→ **Study questions**:
**A)** According to the text on peer-review, how many prestigious economics journals did the new paper (Welch 2012) cover in its analysis of reviewer recommendations?
**B)** List all the journals and blogs that are mentioned by name in the text on peer-review.

→ **Selected text**:
>>>

Well, that about wraps it up for peer-review
November 26, 2012
[See part 1, part 2 and part 3 from a few months ago.]
I’m horrified, but not as surprised as I would like to be, by a new paper (Welch 2012) which analyses peer-reviewer recommendations for eight prestigious journals in the field of economics.
The principal finding is that the reviewers’ recommendations were made up of 1/3 signal (i.e. consistent judgements on the quality of the manuscript) and 2/3 noise (i.e. randomness). Of that 2/3 noise, 1/3 was down to reviewer bias (some are nicer, some are nastier) and 2/3 seemed to be purely random.
And to quote directly from the study:
The bias measured by average generosity of the referee on other papers is about as important in predicting a referee’s recommendation as the opinion of another referee on the same paper.
What this means is that the likelihood of a submission being accepted depends more on a coin-toss than it does on how good your work is. Which seems to validate my earlier speculation that
The best analogy for our current system of pre-publication peer-review is that it’s a hazing ritual. It doesn’t exist because of any intrinsic value it has, and it certainly isn’t there for the benefit of the recipient. It’s basically a way to draw a line between In and Out. Something for the inductee to endure as a way of proving he’s made of the Right Stuff.
So: the principal value of peer-review is that it provides an opportunity for authors to demonstrate that they are prepared to undergo peer-review.
There’s more discussion of this over on the Dynamic Ecology blog.
It’s also well worth reading Brian McGill’s comment on that post: he quotes multiple reviewers of a manuscript that he submitted, completely contradicting each other. Yes, this is merely anecdote, not data; but I have to admit that it chimes with my own experience.
If this research is correct, and if it applies to science as as it does to economics, then here is one horrible consequence: it suggests that best way to get your papers into the high-impact journals that make a career (Science, Nature, etc.) is not necessarily to do great research, but just to be very persistent in submitting everything to them. Keep rolling the dice till you get a double six. I would hate to think that prestige is allocated, and fields are shaped, on that basis.
I’d be really interested to know, from those of you who’ve had papers published in Science or Nature, roughly how many submissions you’ve made for each acceptance in those venues; and to what extent you feel that the ones that were accepted represent your best work.
November 26, 2012 at 1:55 pm
Well, it’s an incredibly small sample size, but since you asked: I’ve gone one for three with submissions to Science and Nature, and yes, I think the one they accepted was the best of the three.

<<<

→ **Input data**:
>>>

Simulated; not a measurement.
{"step": "Ta(NH3)Br3* → Ta(NH3)Br2* + Br*", "face": "ε-TaN(10-11)", "about": "Part of a network of reactions for the thermal atomic layer deposition of TaN on itself. The slab was cut from the crystal at rev-vdW-DF2's lattice (a = 5.210, c = 2.913 Å), and is 9.2 Å thick, with its lowest 58% of atoms held and N outermost. In rev-vdW-DF2 it had the lowest surface energy of 12 endings with the film's own formula, of 4 low-index faces that aren't polar, each in its smallest cell. In rev-vdW-DF2's tests of this slab with Cl, CO and an adatom, a finer k-mesh than the energies' moved an energy of adsorption by up to 0.02 eV (0.7%), a wider cell (where the site was the same) by 0.006 eV (0.3%), and more held layers by 0.03 eV (1.1%), where the percentages are of those energies' mean size. Vibrations are taken on a rigid slab, so by the reduced mass the stretch of a bond to one of its N, other than H's, can be a quarter or more too low. The film is taken to be this form of the crystal, though it may grow in another, or be amorphous.", "method": "Plane-wave PAW DFT in our DFT code. rev-vdW-DF2 made the structures and vibrations, from starts that learned potentials proposed, and r²SCAN+rVV10, optB88-vdW and RPBE are single points on those structures. optB88-vdW is close kin to rev-vdW-DF2, so their agreement shows little, and RPBE has no dispersion, so it binds large fragments too weakly. A star marks what is adsorbed. Each fragment is alone in its cell on a clean face, where a film that grows is crowded and rough. Energies are electronic, with no zero-point energy unless they say so. The slab is Ta48N48, with its lowest 56 atoms held, in a cell of 1.12 nm² by 27.5 Å, with a dipole correction. Its k-mesh is 2×2 shifted for structures and 3×3 shifted for energies, which are extrapolated from a Gaussian smearing of 0.2 eV. Each energy had a search for lower electronic states. rev-vdW-DF2's also tested for a magnet, and the other methods have spin only where it found one. Reactants and products are each at their lowest found, and apart, from runs that aren't among those timed here. Atoms count as bonded within 1.22 times the sum of their covalent radii plus 0.1 Å, and hollows of different stacking aren't told apart.", "search": "The learned potential PET-MAD began 18 scans and 40 guesses with the bonds half made, and refined the lowest, which it also tried at 24 other places. Another learned potential climbed from 32 copies of the lowest tops. DFT tried 3 of the lowest paths, and a lower one may exist. Moves between sites and conformers are taken to be faster than the step. One calculator jumped between all these structures, which is the likely cause of any warning on its trajectory's energy.", "known_errors": ["Against 15 barriers of small molecules on Ru, Rh, Ir and NiAl, derived from measurements (three are those of functionals that match molecular beams, one of them RPBE), the mean absolute error was 0.41 eV (46% of the mean size) in rev-vdW-DF2, 0.50 (55%) in r²SCAN+rVV10, 0.35 (39%) in optB88-vdW and 0.16 (18%) in RPBE. On average rev-vdW-DF2 put the 7 from the gas 0.56 eV (77%) too low, the 5 splittings on the surface 0.29 eV (31%) too low and the 3 recombinations 0.28 eV (22%) too high. In rev-vdW-DF2, 29 differences between them of over 0.2 eV (0.87 on average) were 58% off, and 86% had the right sign. So rev-vdW-DF2 missed our pass mark (0.2 eV and 25%, with differences under 50% off and 85% right in sign). RPBE met it. Trends between faces are barely tested. No measured case had a halogen, a precursor or a large ligand, or was on Mo or a silicide.", "In all 26 whole reactions that were checked against tabulated enthalpies (of metal halides, carbonyls and RuO₄), all four methods put the way from the gaseous precursor to the film too far uphill, by a mean 1.6 to 1.9 eV a molecule (47% to 57% of the mean size). Their spread doesn't show this error, and how it's shared among the steps is unknown.", "A random 162 steps were searched again on PET-MAD alone, about three times as hard and from another seed. In rev-vdW-DF2 its top was over 0.1 eV lower (about 14% of a typical barrier) in 24, and that much higher in 11. Only 10 of the lower ones were converged saddles that lead to the products, and those were at most 0.5 eV lower.", "As a test of the program alone, VASP made r²SCAN+rVV10 single points on the same structures for 83 steps of smaller fragments without spin. Its barriers differed from our DFT code's by a mean 0.003 eV (0.5% of their mean size), and by at most 0.01."], "outcome": "The top is a saddle that was converged on DFT's forces, with a negative curvature along its mode. DFT relaxations from its two sides gave the structures before and after it.", "top_above_the_reactants_eV": {"rev-vdW-DF2": 0.17, "r²SCAN+rVV10": 0.2, "optB88-vdW": 0.16, "RPBE": 0.09, "range": "0.11 eV, 71% of their mean size (0.04 eV without RPBE)"}, "reaction_energy_eV": {"rev-vdW-DF2": -0.48, "r²SCAN+rVV10": -0.49, "optB88-vdW": -0.48, "RPBE": -0.61, "range": "0.13 eV, 25% of their mean size (0.01 eV without RPBE)", "signs": "agree"}, "rates": {"about": "By transition-state theory, at kT/h over the highest in free energy of the top and the two sides, with no tunnelling, diffusion or count of equivalent paths. Where two fragments meet, a constant is per site, and is to be multiplied by both coverages. The adsorbate's atoms vibrate harmonically on a rigid slab, with imaginary modes and those under 50 cm⁻¹ raised to that, which understates the entropy of what is loosely bound.", "°C": [200, 300, 400], "forward": {"rev-vdW-DF2_zero_point_change_to_the_top_eV": -0.02, "rev-vdW-DF2_prefactor_over_the_top_at_300_°C_per_s": "9.7e+12", "log10_rate_constant_per_s": {"rev-vdW-DF2": [11.3, 11.6, 11.8], "r²SCAN+rVV10": [11.0, 11.4, 11.6], "optB88-vdW": [11.4, 11.7, 11.9], "RPBE": [12.1, 12.3, 12.4], "range": [1.1, 0.9, 0.8], "range_without_RPBE": [0.4, 0.3, 0.3]}}, "backward": {"rev-vdW-DF2_zero_point_change_to_the_top_eV": -0.01, "rev-vdW-DF2_prefactor_over_the_top_at_300_°C_per_s": "2.5e+12", "log10_rate_constant_per_s": {"rev-vdW-DF2": [5.5, 6.7, 7.5], "r²SCAN+rVV10": [5.2, 6.4, 7.3], "optB88-vdW": [5.7, 6.9, 7.7], "RPBE": [5.0, 6.3, 7.2], "range": [0.7, 0.6, 0.5], "range_without_RPBE": [0.5, 0.5, 0.4]}}}, "in_rev-vdW-DF2": {"apart": {"Ta(NH3)Br3*": "Ta to 2 N and 5 Ta; Br to 2 Ta; Br to 1 Ta (×2)", "Ta(NH3)Br2*": "Ta to 2 N and 5 Ta; Br to 2 Ta; Br to 1 Ta", "Br*": "Br to 2 Ta"}, "along_the_path": {"before": {"eV_against_the_top_on_the_structures_mesh": -0.17, "parting_Ta1–Br4_Å": 2.73, "bonded": "Ta to 2 N and 5 Ta; Br to 2 Ta; Br to 1 Ta (×2)"}, "top": {"eV_against_the_top_on_the_structures_mesh": 0.0, "parting_Ta1–Br4_Å": 3.39, "bonded": "Ta to 2 N and 5 Ta; Br to 2 Ta; Br to 1 Ta (×2)"}, "after": {"eV_against_the_top_on_the_structures_mesh": -0.42, "parting_Ta1–Br4_Å": 4.36, "bonded": "Ta to 2 N and 4 Ta; Br to 2 Ta; Br to 1 Ta (×2)"}}, "at_the_top": {"bonds_to_the_slab_Å": {"Ta1–N(s)": [2.07, 2.1], "Ta1–Ta(s)": [2.62, 3.11, 3.37, 3.5, 3.65], "Br2–Ta(s)": [2.76, 3.02], "Br3–Ta(s)": [2.87], "Br4–Ta(s)": [2.61]}, "own_bonds_Å": {"Ta1–Br2": 2.83, "Ta1–Br3": 2.64, "Ta1–N5": 2.32, "N5–H6": 1.03, "N5–H7": 1.02, "N5–H8": 1.03}, "bader_charge_e": -0.19, "bader_charges_e": {"Ta1": 1.6, "Br2": -0.63, "Br3": -0.61, "Br4": -0.62, "N5": -1.09, "H6": 0.39, "H7": 0.38, "H8": 0.4}, "work_function_eV": {"clean": 4.28, "with_it": 3.43}, "d_band_centre_of_the_bonded_atoms_when_clean_eV": 0.92, "largest_move_of_a_slab_atom_Å": 0.17, "wavenumbers_cm-1": "67i 14 41 45 59 68 84 90 102 117 139 158 162 165 195 350 574 598 1194 1580 1598 3317 3416 3444", "structure_Å": "Ta1 0.00 0.00 1.01; Br2 2.11 -1.78 1.62; Br3 1.58 1.93 1.89; Br4 -2.71 1.75 2.04; N5 -0.83 -0.79 3.03; H6 -0.74 -1.81 3.05; H7 -0.34 -0.41 3.85; H8 -1.82 -0.54 3.13; Ta(s) -1.18 -0.20 -1.33; Ta(s) 0.75 2.40 -0.82; Ta(s) 0.76 -2.86 -0.86; N(s) 0.91 0.34 -0.85; Ta(s) -2.34 2.39 -0.46; Ta(s) 3.01 -0.24 -0.49; N(s) -0.71 -1.75 0.15"}}, "run_times": ["a search for a fragment's poses with the learned potential PET-MAD (104 atoms): 810 s on 16 vCPUs (AMD EPYC).", "a search for a step's saddles with the learned potential PET-MAD (104 atoms): 902 s on 16 vCPUs (Intel Xeon).", "rev-vdW-DF2 search for a saddle and its ends in our DFT code, with the learned potential PET-MAD choosing the steps, 2 runs (104 atoms): 992 to 1,800 s each on 16 vCPUs (AMD EPYC).", "rev-vdW-DF2 relaxation of a slab in our DFT code (96 atoms): 72 s on 16 vCPUs (AMD EPYC).", "rev-vdW-DF2 single point on a slab in our DFT code, with a search for lower electronic states, 3 runs (96 to 104 atoms): 88 to 859 s each on 16 vCPUs (AMD EPYC, Intel Xeon).", "r²SCAN+rVV10 single point on a slab in our DFT code, with a search for lower electronic states, 2 runs (96 to 104 atoms): 280 to 884 s each on 16 vCPUs (AMD EPYC, Intel Xeon).", "optB88-vdW single point on a slab in our DFT code, with a search for lower electronic states, 2 runs (96 to 104 atoms): 107 to 127 s each on 16 vCPUs (AMD EPYC, Intel Xeon).", "RPBE single point on a slab in our DFT code, with a search for lower electronic states, 2 runs (96 to 104 atoms): 103 to 312 s each on 16 vCPUs (Intel Xeon).", "searches for saddles and their ends with a learned potential, and not DFT (104 atoms): 39 s on one shared H100.", "rev-vdW-DF2 force constants of an adsorbate by finite differences in our DFT code, 2 runs (104 atoms): 1,103 to 2,051 s each on 16 vCPUs (Intel Xeon)."]}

0], "Al in a cycle": [0, 0, 0.01, 0.12, 0, 0, 0.056], "Rh from the precursor alone, with no sink for its carbon": [0, 0.029, 0, 0, 0, 0, 0], "Rh from the precursor alone, if its residues can form solids, and its carbon graphite, with no barrier": [0, 0.029, 0, 0, 0, 0, 0], "atoms from Al(CH3)3 alone, in one dose after a long one on the clean face": [0, 0, 0, 0, 0.13, 1.1, 5.8], "still_changing_in_the_last_cycle": "125 to 150, 225 to 250, 325 to 500 and 550 to 625 °C", "where_the_layer_swings_from_cycle_to_cycle_so_that_the_last_ones'_mean_is_given": "200 °C", "C left in broken ligands by its first dose": [0.49, 2.1, 14, 20, 20, 20, 20], "at_400_°C_where_the_cycles_give_no_growth": {"left_on_each_nm2": {"Al*": 16, "Al(CH3)*": 6.0, "C2*": 3.3, "CCHCHCC*": 1.1}, "most_limiting_step": "None was confirmed. Making CHCHCC* → C2H2* + C2* ten times faster both ways raises the growth a few cycles later from 0.00096 to 0.0032, the most of 17 tried that pile up no residue, but that gain fades. Over the last 20 of 200 more cycles the mean growth is 7.3e-06 with that haste, and 3.2e-05 without. No other step was followed so long."}}, "optB88-vdW": {"outcomes": {"50 to 300 °C": "no growth of RhAl, with solid C favoured", "325 to 350 °C": "no growth of RhAl, with solid C favoured; the co-reactant by itself, from the clean face, goes on depositing its own metal", "375 to 525 °C": "no growth of RhAl, with solid C favoured", "550 to 600 °C": "no growth of RhAl, with solid C favoured; the co-reactant by itself, from the clean face, goes on depositing its own metal", "625 to 650 °C": "the cycles deposit an excess of the co-reactant's metal, with solid C favoured; the co-reactant by itself, from the clean face, goes on depositing its own metal"}, "°C": [100, 150, 200, 250, 300, 350, 400], "Rh in a cycle": [0, 0.015, 0, 0, 0, 0, 0], "Al in a cycle": [0, 0, 0, 0, 0, 0.0058, 0.0071], "Rh from the precursor alone, with no sink for its carbon": [0, 0.0097, 0.0099, 0, 0, 0, 0], "Rh from the precursor alone, if its residues can form solids, and its carbon graphite, with no barrier": [0, 0.0097, 0.0099, 0, 0, 0, 0], "atoms from Al(CH3)3 alone, in one dose after a long one on the clean face": [0, 0, 0, 0.013, 0.085, 0.39, 0.026], "still_changing_in_the_last_cycle": "150 to 175 and 350 to 600 °C", "C left in broken ligands by its first dose": [0.0077, 0.15, 2.8, 19, 20, 20, 20], "at_400_°C_where_the_cycles_give_no_growth": {"left_on_each_nm2": {"Al*": 12, "Al(CH3)*": 6.0, "CCHCHCC*": 3.6, "C2*": 0.53}, "most_limiting_step": "The face is still slowly filling with C, of which the doses remove less than they bring."}}, "RPBE": {"outcomes": {"50 to 525 °C": "no growth of RhAl, with solid C favoured", "550 to 625 °C": "no growth of RhAl, with solid C favoured; the co-reactant by itself, from the clean face, goes on depositing its own metal", "650 °C": "the cycles deposit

<<<

→ **Solutions**:
**A)** Eight.

**B)** Dynamic Ecology, Science and Nature.